9-Acylation of 1-acyldipyrromethanes containing a dialkylboron mask for the alpha-acylpyrrole motif

1,9-Diacyldipyrromethanes are important precursors to porphyrins, yet synthetic access remains limited owing to (1) poor conversion in the 9-acylation of 1-acyldipyrromethanes and (2) handling difficulties because acyldipyrromethanes typically streak upon chromatography and give amorphous powders upon attempted crystallization. A reliable means for converting a dipyrromethane to a 1-acyldipyrromethane-dialkylboron complex was recently developed, where the dialkylboron (BR(2)) unit renders the complex hydrophobic and thereby facilitates isolation. Herein a refined preparation of 1,9-diacyldipyrromethanes is presented that employs the 1-acyldipyrromethane-BR(2) complex as a substrate for 9-acylation. The dialkylboron unit provides protection for the alpha-acylpyrrole unit. 9-Acylation requires formation of the pyrrolyl-MgBr reagent and the presence of 1 equiv of a nonnucleophilic base to quench the proton liberated upon alpha-acylation.

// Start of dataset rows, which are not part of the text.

First-principles data

C₈H₃BrO₄Zn (space group P2₁/c, No. 14) by r2SCAN+rVV10 => avg. Bader charge (Zn) 1.42 e, avg. Bader charge (H) 0.09 e, avg. Bader charge (C) 0.43 e, avg. Bader charge (O) -1.26 e, avg. Bader charge (Br) -0.04 e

Simulation summary

[r²SCAN+rVV10] MgZn2Be3Te6 [I-42d, No. 122]: magnetization M = 0.00 μ_B/atom
[PET-OMAD, anharmonic (SCPH), on a structure that the potential relaxed and DFT didn't] AgHg2BSe4 [I-4, No. 82], temperature: 300: static ω_min in the supercell (SCPH, ML potential, T = 300 K) = 18 cm^-1, static frequency of the softest cell-doubling mode at 300 K (SCPH, machine-learned potential) = 19 cm^-1, static ω(Γ) of the lowest optical mode, if IR-active, at T = 300 K (SCPH, MLIP) = 20 cm^-1, degree of anharmonicity at 300 K with zero-point vibrations included (SCPH, ML potential) = 0.33, vibrational free energy at 300 K from SCPH with a machine-learned potential = -44.0 meV/atom, dynamical stabilization temperature (SCPH, machine-learned potential) = 0.0 K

Crystal, Symmetry, Case, Theory, Remark, Result, expt.
Li2Mg4Hf9N14, No. 164, -, "r2SCAN+rVV10, for the best-conducting or the mean polarisation", above a zero of ε1 at 0.44 eV that is too damped to count, energy of the lowest-lying plasmon mode for the most conducting or the mean polarization 2.47 eV, -
NbRh, No. 123, -, DFT-PBEsol, -, logarithmic average phonon frequency ω_log 13.4 meV; clean-limit London penetration depth 34 nm; coherence length ξ of the defect-free superconductor 91 nm; Fermi-surface variation of the superconducting energy gap Δ 58 %; λ⟨ω²⟩ 207 meV², -
TbBiNb2O8, No. 3, -, DFT-r2SCAN, -, εs 31.8, -
LiGa2SbO6, R3, -, DFT-PBE, -, mean atomic volume 10.5 Å³/atom, -
ZrZnAl2, No. 123, -, DFT-r2SCAN, -, E_form -0.52 eV/atom, -
NaMg(HCO2)3, No. 198, -, DFT-r2SCAN, -, mean refractive index change per unit pressure 12.74 10⁻³ per GPa; highest photoelastic stress coefficient 7.99 per TPa; highest AO figure of merit for longitudinal acoustic waves 2.98 10⁻¹⁵ s³/kg; maximum Brillouin figure of merit n⁷p²/(ρv) 97.4 10⁻⁹ m² s/kg, -
Ba3Pb5S8, R3m, start: r²SCAN, GW (G0W0@r2SCAN), -, theoretical electronic band gap 2.27 eV, -
chalcopyrite AgGaS2, -, -, DFT-HSE06, -, E_form -0.64 eV/atom, "formation enthalpy -0.7846 eV/atom (298 K, EMF)"
CsRb3NaH5, R3m, -, r2SCAN+rVV10, -, magnetic moment 0.00 Bohr magnetons per atom, -
CsNa4PbSb, No. 160, -, DFT-r2SCAN, -, theoretical electronic band gap 0.00 eV, -
hexagonal ZrP, -, -, DFT-r2SCAN, -, mean atomic volume 18.7 Å³/atom, ZrP (Fm-3m): volume 18.30 Å³/atom (diffraction)
alpha-Sr2P2O7, -, -, DFT-r2SCAN, -, mean atomic volume 14.4 Å³/atom, volume 14.34 Å³/atom (diffraction)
Simulation summary

[mBJ] Sc2InN3 (P-3m1, No. 164), +0.8% (0001) biaxial strain: computed band gap = 2.02 eV
[GGA-PBEsol] BaSrHfZrO6 (P42/mmc): computed band gap = 3.42 eV
[rev-vdW-DF2] H12CuPbN2O6 (P-1): computed band gap = 0.63 eV
[rev-vdW-DF2] PbCl2 (Cmce, No. 64), lattice parameters set to PbBr2 values: computed band gap = 2.83 eV [experimental value: PbCl2 (Pnma): band gap 4.86 eV (probably a direct gap, at an unstated temperature, from optical spectra, on microcrystals embedded in NaCl)]
[GGA-PBEsol] Ag6InAuS4 (R-3): computed band gap = 0.53 eV
[LAK] ordered Al0.5In0.5CuO2 (P2/m, No. 10), lattice parameters set to ScCu2InO4 values: computed band gap = 0.95 eV
[HSE06@PBE] AlGa2As3 (Imm2, No. 44), +0.8% (001) biaxial strain: computed band gap = 1.49 eV
[HSE06@PBE] Mg2GeBr6, sheet: computed band gap = 4.02 eV
[HSE03] Ti2ThO6 (C2/m, No. 12), +1% strain applied along the [001] axis: computed band gap = 4.42 eV
[rev-vdW-DF2] MnPTe3 (C2/m), -1% biaxial strain in the (001) plane: computed band gap = 0.00 eV
[optB88-vdW] Ga4Sb3P (P-43m): computed band gap = 0.00 eV
[HSEsol] Yb2Ti2O7 (Fd-3m), +3% biaxial strain in the (001) plane (remark: 4f levels left out): computed band gap = 3.76 eV
[HSE06] HgB2TiO6 (R-3, No. 148): computed band gap = 3.78 eV
[GGA-PBEsol] ordered In0.75Ga0.25P0.75As0.25 (Pmm2, No. 25): computed band gap = 0.38 eV
[HSE06@PBE] BiSbTe3, atomically thin sheet: computed band gap = 1.16 eV
[LAK] MnGa2O4 (Fd-3m), +3% uniaxial strain along [110]: computed band gap = 1.86 eV
[r²SCAN] AlPO4 (I-4): computed band gap = 6.50 eV [experimental value: AlPO4 (phase not stated): optical gap 8.1 eV]
[LDA] ZnSnO2 (P4mm): computed band gap = 1.42 eV
[PBE0] ordered CeSn0.5Si0.5O4 (I-4m2, No. 119): computed band gap = 3.67 eV
[LDA+U] Bi2FeScO6 (R3), on the lattice of Bi2FeAlO6: computed band gap = 2.11 eV
[r²SCAN] ordered MoS1.25Se0.75 (P3m1, No. 156): computed band gap = 0.58 eV
[HSE06] InGaS2 (P-6m2), at 1 GPa: computed band gap = 1.92 eV
[r²SCAN] Na2SO4-V: computed band gap = 5.94 eV
[GGA-PBEsol] ordered InSb0.25As0.75 (P-43m, No. 215), under +1.12% shear between [110] and [001]: computed band gap = 0.00 eV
We ran PBEsol on the (010) face of Ti3Hf2Ge4 [P21/c] (film 13.7 angstroms in thickness) and found that its E_surf is 2.31 J m⁻².

Experiment gives Pd (fcc, Fm-3m) a mean surface energy of 2.1 J/m². When the (111) surface of Pd [Fm-3m] (13.4 Å film) is calculated with MEAM (force field), the E_surf is 1.43 J m⁻².

We ran HSE06 on the (100) face of ordered Mg0.2Zn0.8Se [I-4] (film 9.0 angstroms in thickness) and found that its nearest-neighbor distance averaged over all atoms is 2.359 Å, its separation of the film's two opposite outermost atomic planes is 8.845 Å and its shortest interatomic distance is 2.256 Å.

When CuAgAsO4 [I-4] is calculated with r2SCAN, the maximum spin magnetic moment on a single atom is 0.660 Bohr magnetons.

When a neutral oxygen interstitial defect (O_i) in Cr2MnSe4 [Fd-3m] (simulation box of 28 atoms) is calculated with r2SCAN, the largest atomic shift in the host crystal is 0.807 Å.

When a neutral Mg-on-Sr antisite (next to 8 Mg, 5 Sr and 1 Y) in Sr3Mg4Y [P4/mmm] (32-atom cell) is calculated with PBEsol, the DOS near E_F (about ±0.4 eV) is 0.920 states/eV per atom.

We ran HSE06 on Al3NiAu2Zr2Hf [Amm2] and found that its computed electronic band gap is 0.00 eV.

When the (001) face of ZnCsBr3 [C2/m] (film 17.4 angstroms in thickness) is calculated with r2SCAN, the ionization potential is 6.53 eV.

We ran PBEsol on Ru4CoIr7 [C2] and found that its DOS near E_F (about ±0.4 eV) is 0.970 states/eV per atom and its mixing energy relative to RuCo2 and RuIr2 in the Immm structure is 4.074 meV per atom.

We ran WC on the (110) face of chalcopyrite CuBSe2 (film 7.4 angstroms in thickness) and found that its EA is 3.82 eV.

When the (110) face of Ni4Pt5 [I4/mmm] (film 11.3 angstroms in thickness) is calculated with PBEsol, the E_surf is 2.22 J m⁻².

We ran PET-OMat-S (machine-learned potential) on CuCo4Ru2 [P3m1] and found that its elastic stiffness coefficient c44 is 79.49 GPa and its Hill-averaged Poisson ratio is 0.288.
Calculated properties

crystal, space group, theory, remark, electron effective mass [electron masses]
C8H7BrO2, #2, GAM, doubtful, 6.68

{"compound": "anatase cell of 8 TiO2 units in which aluminum replaces 2 of the titanium atoms and 1 oxygen atom is missing", "system": "lowest arrangement found, (101) film at +2% biaxial strain, space group P-1, the ideal anatase cell's axes", "method": "PBEsol on r2SCAN+rVV10 geometries", "remark": "not checked against measurements; for one orientation of the dopants", "mean Z*aa(O) [e]": -2.54, "bb component of the Born effective charge tensor averaged over O sites [e]": -2.40, "average dynamical effective charge of oxygen in the c direction [e]": -2.42}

Simulation summary

crystal & symmetry & theory & mean distance between the As site and its first-shell neighbors [Å] \\
\hline
GaAl2BAs4 & Cm & PBE & 2.365 \\
SnMgGe$_{2}$As$_{4}$ & #8 & r2SCAN & 2.587 \\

Reaction of the 1-acyldipyrromethane-BR(2) complex (1 equiv) with mesitylmagnesium bromide (2 equiv) followed by the addition of an acylating agent (S-2-pyridyl thioate or acid chloride, 1.1 equiv) gives the corresponding 1,9-diacyldipyrromethane-BR(2) complex. The acylation method afforded 1,9-diacyldipyrromethane-BR(2) complexes with limited or no chromatography in yields of 64-92%. The 1,9-diacyldipyrromethane-BR(2) complexes are stable to routine handling, are readily soluble in common organic solvents, crystallize readily, and can now be prepared in multigram quantities through use of stoichiometric quantities of reagents.